TASK REQUIREMENTS: Each entry must be reproduced precisely as it stands.
(DATASET RECORDS begins)
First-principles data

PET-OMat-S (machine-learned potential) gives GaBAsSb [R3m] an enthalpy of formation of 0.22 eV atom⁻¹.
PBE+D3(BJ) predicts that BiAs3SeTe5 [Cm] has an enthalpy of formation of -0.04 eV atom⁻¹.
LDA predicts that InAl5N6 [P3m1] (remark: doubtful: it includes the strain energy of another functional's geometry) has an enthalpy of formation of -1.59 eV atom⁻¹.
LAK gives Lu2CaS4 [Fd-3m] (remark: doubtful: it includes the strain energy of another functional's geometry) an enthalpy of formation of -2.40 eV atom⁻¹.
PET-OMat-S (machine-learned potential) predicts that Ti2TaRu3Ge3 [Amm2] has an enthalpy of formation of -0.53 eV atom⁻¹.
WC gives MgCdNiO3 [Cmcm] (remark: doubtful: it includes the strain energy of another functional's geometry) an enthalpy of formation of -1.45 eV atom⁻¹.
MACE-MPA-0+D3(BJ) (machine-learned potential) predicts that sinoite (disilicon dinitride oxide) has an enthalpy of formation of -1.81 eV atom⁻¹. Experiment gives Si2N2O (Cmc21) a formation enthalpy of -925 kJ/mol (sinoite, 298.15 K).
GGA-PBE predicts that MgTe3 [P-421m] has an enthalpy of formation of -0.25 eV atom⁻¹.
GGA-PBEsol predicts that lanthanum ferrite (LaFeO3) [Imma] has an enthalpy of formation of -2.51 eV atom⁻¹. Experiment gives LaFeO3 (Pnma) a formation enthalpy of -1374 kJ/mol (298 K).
(DATASET RECORDS ends)
FINISHED EXERCISE:
First-principles data

PET-OMat-S (machine-learned potential) gives GaBAsSb [R3m] an enthalpy of formation of 0.22 eV atom⁻¹.
PBE+D3(BJ) predicts that BiAs3SeTe5 [Cm] has an enthalpy of formation of -0.04 eV atom⁻¹.
LDA predicts that InAl5N6 [P3m1] (remark: doubtful: it includes the strain energy of another functional's geometry) has an enthalpy of formation of -1.59 eV atom⁻¹.
LAK gives Lu2CaS4 [Fd-3m] (remark: doubtful: it includes the strain energy of another functional's geometry) an enthalpy of formation of -2.40 eV atom⁻¹.
PET-OMat-S (machine-learned potential) predicts that Ti2TaRu3Ge3 [Amm2] has an enthalpy of formation of -0.53 eV atom⁻¹.
WC gives MgCdNiO3 [Cmcm] (remark: doubtful: it includes the strain energy of another functional's geometry) an enthalpy of formation of -1.45 eV atom⁻¹.
MACE-MPA-0+D3(BJ) (machine-learned potential) predicts that sinoite (disilicon dinitride oxide) has an enthalpy of formation of -1.81 eV atom⁻¹. Experiment gives Si2N2O (Cmc21) a formation enthalpy of -925 kJ/mol (sinoite, 298.15 K).
GGA-PBE predicts that MgTe3 [P-421m] has an enthalpy of formation of -0.25 eV atom⁻¹.
GGA-PBEsol predicts that lanthanum ferrite (LaFeO3) [Imma] has an enthalpy of formation of -2.51 eV atom⁻¹. Experiment gives LaFeO3 (Pnma) a formation enthalpy of -1374 kJ/mol (298 K).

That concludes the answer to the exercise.